One of them is Hunt’s founding of the defunct American Football League (AFL), forerunner to the American Football Conference (AFC) of the National Football League (NFL), with which the AFL merged to form the most successful sports league in American history. After requesting in-flight stationery from an American Airlines stewardess on a plane from Miami back to Dallas, 26-year-old Hunt jotted down his thoughts on formulating what he thought it would take to deliver pro football to Americans: three exhibition games, a 15-game schedule consisting of three teams playing eight home games and the other three teams competing in seven home games, a 60-40 split of gate revenues favoring the home team, with visiting teams choosing the larger of 40 percent or $35,000 and each football team reserving the right to two territorial draft choices. Hunt, joined by hotel businessman Barron Hilton, also planned to beat the NFL’s starting player salary by paying them ten percent more.
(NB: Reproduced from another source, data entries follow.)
Relaxed structures from a DFT study of Cr on Ga's site at the Ga core of the 90° Shockley partial in GaAs (F-43m)

They can include metastable forms and reference structures, such as a clean host or a free molecule. Learned potentials proposed many of the starting structures, and made any amorphous part.

The defect in the dipole's cell (As288CrGa287, net moment 3 μB), relaxed in r2SCAN:
576
Lattice="19.6274 -19.6999 0.0151 21.968 19.6999 -0.0305 0 0 16.0337" pbc="T T T"
As 20.432 -16.825 0.011
Ga 22.726 -16 0.012
As 15.679 -13.524 0.013
As 22.624 -13.543 0.008
Ga 18.003 -12.705 0.012
As 10.979 -10.241 0.028
As 17.968 -10.245 0.009
Ga 13.306 -9.386 0.013
Ga 20.29 -9.434 0.006
As 20.324 -6.975 0.005
As 27.2 -6.997 -0.001
As 13.339 -6.904 0.002
Ga 22.642 -6.155 0.001
Ga 29.502 -6.205 0.018
Ga 8.594 -6.11 0.027
Ga 15.699 -6.126 0.006
As 8.502 -3.655 0.035
As 22.766 -3.694 -0.002
As 29.56 -3.747 0.012
Ga 3.796 -2.87 0.014
Ga 18.199 -2.864 -0.002
Ga 1.103 0.415 0.022
As 35.446 2.831 0.005
As 21.151 2.873 -0.008
Ga 23.48 3.709 -0.009
Ga 37.757 3.717 -0.011
Ga 16.65 3.754 -0.005
As 30.604 6.11 0.032
As 16.713 6.188 0.002
As 23.585 6.163 -0.003
Ga 19.006 6.992 -0.004
Ga 25.914 6.978 0.002
Ga 32.94 6.968 0.003
As 12.131 9.408 -0.015
As 19.02 9.438 0.001
As 25.946 9.438 0
Ga 14.426 10.203 0.024
Ga 21.316 10.264 -0.007
Ga 28.272 10.264 0.014
As 21.272 12.719 -0.01
As 28.244 12.727 -0.001
Ga 16.682 13.464 -0.01
Ga 23.574 13.542 -0.012
As 23.46 15.997 -0.023
Ga 18.843 16.8 -0.02
As 3.444 -0.418 0.078
Ga 7.913 0.389 0.06
Ga 30.589 3.624 0.086
As 14.399 12.642 0.067
Ga 31.868 -3.017 0.215
Ga 13.93 0.618 0.256
As 32.427 -0.627 0.724
Ga 11.684 0.611 1.288
As 34.72 -0.615 1.743
As 12.25 -3.474 1.925
As 28.793 -0.476 1.948
Ga 24.334 0.426 1.93
As 10.979 2.92 1.895
Ga 8.705 6.998 1.945
As 16.981 -16.812 2.013
Ga 19.288 -15.984 2.016
As 19.17 -13.531 2.013
As 26.048 -13.518 1.99
Ga 14.471 -12.734 2.018
Ga 21.478 -12.716 2.01
As 14.464 -10.251 2.013
As 21.439 -10.261 2.007
As 28.306 -10.269 1.988
Ga 30.613 -9.514 2
Ga 9.816 -9.375 2.035
Ga 16.801 -9.426 2.016
Ga 23.742 -9.437 2.006
As 30.602 -7.086 2.007
As 16.839 -6.958 2.02
As 23.768 -6.985 2.004
As 9.818 -6.883 2.033
Ga 26.073 -6.179 2
Ga 19.177 -6.15 2.011
Ga 12.16 -5.984 1.982
As 4.994 -3.681 2.026
As 19.311 -3.69 2.014
As 26.167 -3.721 1.997
Ga 35.101 -3.035 2.008
Ga 21.647 -2.858 1.999
Ga 28.469 -2.934 2.013
Ga 14.698 -2.787 1.978
As 15.253 -0.382 2.049
As 21.981 -0.41 1.981
Ga 17.536 0.422 2.022
Ga 39.27 0.434 1.972
As 4.241 2.865 2.001
As 17.732 2.878 1.999
As 24.643 2.872 1.986
Ga 34.156 3.58 2.01
Ga 6.499 3.74 1.965
Ga 20.032 3.703 2
Ga 27.013 3.671 1.997
Ga 13.218 3.823 1.96
As 27.09 6.14 2.001
As 34.101 6.081 1.998
As 13.271 6.24 1.996
As 20.132 6.157 2.001
Ga 29.438 6.949 2.042
Ga 15.576 6.985 2.006
Ga 22.437 6.987 2.001
As 15.579 9.42 2.024
As 22.467 9.444 2.001
As 29.462 9.435 2.018
Ga 17.868 10.24 2.007
Ga 24.78 10.267 2.002
As 17.826 12.688 2.006
As 24.746 12.726 1.996
Ga 20.11 13.524 1.996
Ga 27.062 13.559 2.003
As 19.996 15.977 1.984
Ga 22.275 16.816 1.981
As 21.954 19.274 1.986
Ga 32.886 -6.305 2.114
Ga 7.315 -2.825 2.085
Ga 4.648 0.415 2.067
As 31.71 2.774 2.139
As 32.851 -3.873 2.239
As 7.028 -0.362 2.199
Ga 31.035 0.399 2.454
As 11.905 -0.385 3.61
Cr 11.03 -2.646 3.915
As 38.072 -0.428 3.915
Ga 27.649 0.406 3.903
Ga 35.69 0.418 3.881
Ga 9.867 3.783 3.925
As 9.85 6.217 3.942
As 20.439 -16.824 4.019
Ga 22.733 -15.999 4.021
As 15.675 -13.536 4.017
As 22.619 -13.548 4.014
Ga 18 -12.714 4.015
Ga 24.911 -12.728 4.007
As 10.979 -10.255 4.03
As 17.97 -10.255 4.014
As 24.865 -10.281 4.007
Ga 27.16 -9.486 3.997
Ga 13.301 -9.375 4.008
Ga 20.291 -9.44 4.011
As 27.157 -7.051 4.004
As 20.327 -6.983 4.01
As 13.32 -6.885 3.99
Ga 29.465 -6.338 4.011
Ga 22.64 -6.156 4.006
Ga 15.679 -6.097 4.021
Ga 8.613 -6.035 4.038
As 29.459 -3.921 4.001
As 36.231 -3.768 4.032
As 22.762 -3.7 4.001
As 15.786 -3.631 4.027
Ga 3.768 -2.884 4.023
Ga 25.076 -2.878 3.997
Ga 18.167 -2.845 4.016
As 3.44 -0.427 4.02
As 25.352 -0.424 3.972
Ga 1.125 0.42 3.996
Ga 20.884 0.42 4.021
Ga 14.137 0.466 4.033
As 28.152 2.829 4.025
As 14.317 2.916 3.951
As 21.161 2.871 4.001
As 35.416 2.861 3.997
As 7.586 2.973 3.99
Ga 16.611 3.705 3.999
Ga 23.49 3.7 3.995
Ga 37.754 3.705 3.979
As 16.691 6.153 4.01
As 23.593 6.159 4
Ga 12.136 7.011 4
Ga 18.989 6.969 4.005
Ga 25.921 6.979 4.002
Ga 32.94 6.952 4.011
As 12.126 9.439 4.008
As 19.01 9.418 4.007
As 25.955 9.444 4.003
Ga 14.435 10.191 4.037
Ga 21.306 10.252 4.006
Ga 28.281 10.281 4.013
As 21.264 12.706 4.001
As 28.265 12.752 4.005
Ga 16.683 13.481 4.019
Ga 23.564 13.53 3.999
As 23.44 15.984 3.989
Ga 18.845 16.819 3.982
As 8.617 -3.562 4.061
As 18.539 -0.403 4.073
Ga 30.572 3.615 4.133
As 30.597 6.101 4.075
As 14.418 12.62 4.078
Ga 31.667 -3.045 4.243
Ga 8.09 0.577 4.273
As 31.155 -0.64 4.771
Ga 10.347 0.526 5.291
As 28.853 -0.624 5.762
As 12.209 -3.527 5.938
As 34.776 -0.479 5.928
Ga 39.247 0.422 5.93
As 10.959 2.877 5.888
As 16.958 -16.821 6.018
Ga 19.273 -15.995 6.021
As 19.16 -13.539 6.023
As 26.046 -13.515 6.022
Ga 14.508 -12.694 6.021
Ga 21.47 -12.725 6.02
As 21.431 -10.269 6.018
As 28.308 -10.269 6
As 14.483 -10.225 6.007
Ga 30.607 -9.489 6.028
Ga 9.814 -9.388 6.035
Ga 16.815 -9.417 6.016
Ga 23.733 -9.448 6.009
As 30.6 -7.058 6.038
As 16.852 -6.958 6.009
As 23.754 -6.998 6.012
As 9.815 -6.901 6.029
Ga 19.187 -6.15 6.013
Ga 26.059 -6.208 6.01
Ga 12.157 -6.021 5.997
As 26.127 -3.761 6.01
As 4.955 -3.714 6.031
As 19.32 -3.695 6.007
Ga 28.425 -3.029 5.985
Ga 21.656 -2.865 6.009
Ga 35.075 -2.943 6.019
Ga 7.255 -2.849 6.017
Ga 14.624 -2.771 6.041
As 21.996 -0.418 6.017
Ga 24.312 0.437 5.997
As 4.236 2.871 6.012
As 17.707 2.868 6.01
As 24.625 2.882 6.008
Ga 6.504 3.743 6.014
Ga 13.238 3.71 5.97
Ga 20.022 3.688 6.004
Ga 26.98 3.698 6.002
Ga 34.235 3.695 6.039
As 20.124 6.147 6.009
As 13.256 6.159 5.989
As 27.078 6.158 6.015
As 34.155 6.158 6.013
Ga 8.711 6.99 5.961
Ga 15.555 6.956 6.017
Ga 22.434 6.973 6.005
As 15.571 9.398 6.038
As 22.462 9.43 6.008
As 29.453 9.448 6.025
Ga 17.864 10.219 6.012
Ga 24.775 10.25 6.008
As 17.833 12.666 6.011
As 24.734 12.708 6.004
Ga 20.11 13.528 6.004
Ga 27.047 13.534 6.005
As 19.997 15.987 5.992
Ga 22.278 16.825 5.993
As 21.971 19.286 5.966
Ga 32.895 -6.294 6.092
As 6.758 -0.419 6.08
Ga 4.48 0.408 6.052
Ga 17.341 0.423 6.07
Ga 29.421 6.974 6.052
As 32.864 -3.859 6.173
As 14.95 -0.322 6.189
As 31.91 2.826 6.152
Ga 32.55 0.444 6.46
As 10.203 -0.397 7.63
Ga 10.808 -2.786 7.889
As 25.512 -0.424 7.938
Ga 27.903 0.417 7.898
Ga 35.928 0.394 7.884
Ga 9.883 3.74 7.91
As 20.431 -16.825 8.028
Ga 22.725 -16 8.026
As 15.679 -13.525 8.029
As 22.624 -13.543 8.023
Ga 18.002 -12.706 8.029
Ga 24.908 -12.688 8.014
As 10.979 -10.247 8.041
As 17.968 -10.246 8.025
As 24.878 -10.243 8.015
Ga 13.309 -9.4 8.012
Ga 20.289 -9.434 8.022
Ga 27.182 -9.446 8.003
As 20.323 -6.975 8.022
As 27.2 -6.997 8.015
As 13.343 -6.924 7.983
Ga 22.641 -6.155 8.019
Ga 29.502 -6.205 8.035
Ga 8.589 -6.118 8.037
Ga 15.697 -6.129 8.013
As 36.222 -3.795 8.006
As 8.491 -3.664 8.031
As 15.825 -3.673 8
As 22.766 -3.695 8.017
As 29.56 -3.747 8.028
Ga 3.788 -2.87 8.044
Ga 18.189 -2.866 8.012
Ga 25.085 -2.866 8.009
As 18.544 -0.423 8.016
As 38.223 -0.434 7.968
Ga 1.106 0.416 8.038
Ga 20.863 0.422 7.999
As 35.445 2.83 8.022
As 7.633 2.866 7.994
As 21.148 2.871 8.012
As 28.189 2.856 7.983
As 14.367 3.002 8.006
Ga 23.477 3.707 8.01
Ga 37.757 3.717 8.006
Ga 16.648 3.751 8.014
As 30.603 6.107 8.05
As 9.845 6.181 7.952
As 16.712 6.186 8.021
As 23.583 6.161 8.015
Ga 12.137 6.974 7.99
Ga 19.005 6.99 8.014
Ga 25.912 6.975 8.02
Ga 32.939 6.964 8.019
As 12.13 9.405 8.002
As 19.019 9.437 8.02
As 25.944 9.435 8.017
Ga 14.425 10.201 8.042
Ga 21.315 10.263 8.012
Ga 28.269 10.26 8.03
As 21.271 12.718 8.01
As 28.239 12.722 8.015
Ga 16.682 13.463 8.008
Ga 23.573 13.541 8.01
As 23.455 15.996 8.003
Ga 18.843 16.8 7.999
As 3.448 -0.417 8.092
Ga 7.91 0.385 8.062
Ga 30.589 3.622 8.103
As 14.399 12.641 8.085
Ga 31.869 -3.017 8.232
Ga 13.9 0.619 8.275
As 32.428 -0.627 8.74
Ga 11.654 0.6 9.309
As 34.72 -0.614 9.76
As 12.237 -3.566 9.862
Ga 24.333 0.425 9.948
As 10.976 2.921 9.907
As 16.981 -16.81 10.031
Ga 19.288 -15.983 10.033
As 19.17 -13.53 10.03
As 26.047 -13.515 10.002
Ga 14.471 -12.733 10.034
Ga 21.477 -12.716 10.026
As 21.439 -10.261 10.024
As 28.306 -10.271 10.001
As 14.462 -10.249 10.026
Ga 30.612 -9.514 10.016
Ga 16.799 -9.426 10.031
Ga 23.742 -9.439 10.022
As 30.602 -7.085 10.024
As 16.835 -6.957 10.033
As 23.768 -6.986 10.021
As 9.825 -6.894 10.037
Ga 19.175 -6.151 10.027
Ga 26.073 -6.18 10.017
Ga 12.175 -6.045 9.963
As 5.019 -3.671 10.047
As 19.305 -3.691 10.029
As 26.167 -3.722 10.014
Ga 35.101 -3.034 10.025
Ga 21.644 -2.859 10.016
Ga 28.47 -2.935 10.029
Ga 14.682 -2.807 9.989
As 28.794 -0.477 9.965
As 21.98 -0.411 9.999
Ga 17.506 0.411 10.044
Ga 39.27 0.436 9.99
As 4.24 2.867 10.015
As 17.722 2.869 10.018
As 24.642 2.872 10.004
Ga 34.157 3.58 10.027
Ga 6.497 3.744 9.974
Ga 20.024 3.698 10.019
Ga 27.013 3.671 10.015
Ga 13.215 3.817 9.982
As 27.09 6.14 10.018
As 34.102 6.08 10.014
As 13.27 6.236 10.016
As 20.129 6.153 10.019
Ga 8.707 6.995 9.954
Ga 15.574 6.982 10.025
Ga 22.436 6.987 10.019
As 15.578 9.418 10.042
As 22.469 9.445 10.019
As 29.462 9.434 10.034
Ga 17.867 10.239 10.025
Ga 24.784 10.271 10.02
As 17.825 12.687 10.025
As 24.755 12.732 10.015
Ga 20.109 13.523 10.016
Ga 27.074 13.569 10.022
As 19.995 15.977 10.005
Ga 22.273 16.817 10.004
As 21.956 19.275 10.003
Ga 9.815 -9.384 10.05
Ga 32.886 -6.305 10.131
Ga 7.344 -2.796 10.082
As 15.216 -0.398 10.07
Ga 4.649 0.418 10.081
Ga 29.437 6.947 10.059
As 7.034 -0.343 10.213
As 31.711 2.774 10.156
As 32.85 -3.873 10.256
Ga 31.036 0.398 10.471
As 11.761 -0.363 11.645
Ga 11.187 -2.748 11.931
As 38.072 -0.427 11.932
Ga 27.65 0.405 11.919
Ga 35.691 0.419 11.898
Ga 9.861 3.794 11.935
As 20.441 -16.823 12.035
Ga 22.735 -15.998 12.037
As 15.673 -13.531 12.036
As 22.62 -13.547 12.031
Ga 17.999 -12.713 12.032
Ga 24.912 -12.729 12.022
As 10.98 -10.256 12.047
As 17.968 -10.253 12.031
As 24.866 -10.282 12.023
Ga 27.161 -9.489 12.011
Ga 13.302 -9.378 12.026
Ga 20.289 -9.44 12.028
As 27.158 -7.053 12.02
As 20.324 -6.983 12.026
As 13.32 -6.889 12.006
Ga 29.465 -6.338 12.027
Ga 22.639 -6.158 12.023
Ga 15.678 -6.104 12.038
Ga 8.672 -6 12.049
As 29.459 -3.922 12.017
As 36.229 -3.768 12.049
As 22.762 -3.701 12.017
As 15.777 -3.639 12.043
Ga 3.783 -2.879 12.04
Ga 25.076 -2.879 12.013
Ga 18.162 -2.848 12.031
As 3.444 -0.424 12.035
As 25.353 -0.425 11.988
Ga 1.127 0.421 12.013
Ga 20.881 0.421 12.036
As 28.153 2.829 12.041
As 14.29 2.87 11.969
As 21.161 2.872 12.018
As 35.416 2.863 12.015
As 7.577 2.991 12.005
Ga 16.584 3.683 12.015
Ga 23.491 3.703 12.011
Ga 37.753 3.709 11.998
As 16.682 6.138 12.026
As 9.848 6.226 11.955
As 23.598 6.165 12.017
Ga 12.136 7.013 12.017
Ga 18.981 6.961 12.021
Ga 25.928 6.989 12.019
Ga 32.941 6.952 12.028
As 12.126 9.441 12.024
As 19.009 9.413 12.023
As 25.969 9.459 12.019
Ga 21.305 10.25 12.022
Ga 28.3 10.304 12.029
As 21.266 12.706 12.018
As 28.303 12.787 12.02
Ga 16.682 13.481 12.036
Ga 23.568 13.533 12.016
As 23.451 15.987 12.007
Ga 18.842 16.82 11.999
As 8.696 -3.493 12.053
As 18.533 -0.406 12.086
Ga 14.059 0.397 12.056
As 30.598 6.101 12.092
Ga 14.435 10.192 12.053
As 14.417 12.621 12.095
Ga 30.572 3.615 12.15
Ga 31.667 -3.045 12.259
Ga 8.072 0.601 12.302
As 31.155 -0.64 12.788
Ga 10.313 0.596 13.34
As 28.853 -0.624 13.779
As 34.776 -0.478 13.945
Ga 39.247 0.424 13.946
As 10.945 2.919 13.917
As 16.959 -16.819 14.034
Ga 19.274 -15.994 14.038
As 19.161 -13.539 14.039
As 26.046 -13.512 14.041
Ga 14.506 -12.686 14.042
Ga 21.471 -12.725 14.037
As 21.431 -10.269 14.034
As 28.308 -10.269 14.018
As 14.478 -10.215 14.034
Ga 30.607 -9.487 14.045
Ga 16.814 -9.416 14.035
Ga 23.734 -9.45 14.026
As 16.849 -6.956 14.031
As 23.754 -6.999 14.029
Ga 19.185 -6.15 14.031
Ga 26.059 -6.21 14.026
Ga 12.171 -6.042 14.034
As 26.127 -3.763 14.026
As 4.997 -3.7 14.037
As 19.32 -3.695 14.022
As 12.227 -3.557 14.034
Ga 28.425 -3.029 14.002
Ga 21.656 -2.865 14.023
Ga 35.073 -2.943 14.036
Ga 7.307 -2.814 14.042
As 21.999 -0.418 14.029
Ga 24.314 0.438 14.012
As 4.236 2.873 14.031
As 17.703 2.866 14.024
As 24.627 2.883 14.023
Ga 6.502 3.748 14.036
Ga 13.234 3.712 13.98
Ga 20.019 3.688 14.019
Ga 26.981 3.7 14.018
As 20.125 6.147 14.024
As 13.257 6.161 14.004
As 27.08 6.161 14.031
As 34.155 6.16 14.032
Ga 8.71 6.992 13.978
Ga 15.554 6.957 14.031
Ga 22.436 6.976 14.021
As 22.467 9.434 14.024
As 29.456 9.453 14.042
Ga 17.865 10.22 14.027
Ga 24.782 10.258 14.023
As 17.833 12.666 14.027
As 24.747 12.716 14.018
Ga 20.11 13.529 14.019
Ga 27.064 13.546 14.018
As 19.997 15.987 14.006
Ga 22.279 16.826 14.007
As 21.971 19.286 13.982
Ga 9.816 -9.386 14.051
As 30.6 -7.057 14.055
As 9.825 -6.896 14.053
Ga 32.894 -6.293 14.109
Ga 14.644 -2.78 14.073
As 6.754 -0.404 14.111
Ga 4.472 0.409 14.074
Ga 17.339 0.421 14.082
Ga 34.236 3.697 14.057
Ga 29.422 6.977 14.067
As 15.571 9.399 14.054
As 32.863 -3.858 14.19
As 14.948 -0.331 14.201
As 31.91 2.827 14.169
Ga 32.55 0.444 14.477
As 10.21 -0.378 15.659
Ga 27.903 0.418 15.914
Ga 35.928 0.394 15.901
Ga 9.876 3.759 15.94
Ga 24.908 -12.688 16.034
As 24.878 -10.243 16.033
Ga 27.182 -9.446 16.022
As 36.222 -3.794 16.022
As 15.839 -3.672 16.029
Ga 25.086 -2.866 16.025
Ga 10.818 -2.761 15.956
As 18.554 -0.421 16.025
As 25.512 -0.424 15.953
As 38.223 -0.434 15.983
Ga 20.87 0.424 16.012
As 7.632 2.87 16.017
As 28.19 2.857 15.999
As 14.367 3.006 16.017
As 9.843 6.194 15.978
Ga 12.138 6.977 16.005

Chicago newspaper editor Sweet (a former and favorite editor of mine from my early newspaper days) reports these copious details, which occasionally overwhelm the narrative, with relish, marking each part of an understated career in the life of what one Sports Illustrated reporter called a “poor little rich boy”, whom he compared to someone standing up nervously in catechism class with neither force nor authority. The biography rolls out a stream of rarely discussed items from an industrial athletics archive, with such early football legends as George Blanda, George Halas, Howard Cosell, Len Dawson, Tom Landry, Don Meredith and Gale Sayers, quoted here as crediting Hunt for racial integration in pro sports.
Besides the AFL, which would have turned 50 last year, Hunt’s widely unknown achievements are impressive: the two-point conversion, the advancement of pro soccer in America, and creating the model for today’s professional tennis tour and innovative retail, amusement and stadium parks and properties. Hunt even designed the Kansas City Chiefs’ arrowhead logo, scribbling it on to a napkin. Sweet packs it all in, from Hunt’s connection to Kennedy assassin Oswald’s murderer Jack Ruby to his Christianity, which Sweet sees as providing a general moral compass that allowed him to nurture his virtues of honesty, integrity, and rationality.
Lamar Hunt combined selfish values, such as his abiding love of sports, with an ability to take risks, even when he was losing money, and earn enormous wealth, and David Sweet’s Lamar Hunt, with photos, notes and an index, capably and convincingly demonstrates that fact, though he doesn’t write it that way. Sweet credits what he calls Hunt’s humility, which is alternately supported and countered by the facts of his career in the sports industry. Clearly, the man who coined the term Super Bowl thought big, not small. So, when one former NFL commissioner asserts late in the game that Lamar Hunt did not have an ego, the reader, having consumed the abundant evidence, may conclude that Hunt merely had an ego that was healthy enough to be nourished by his own ample accomplishments.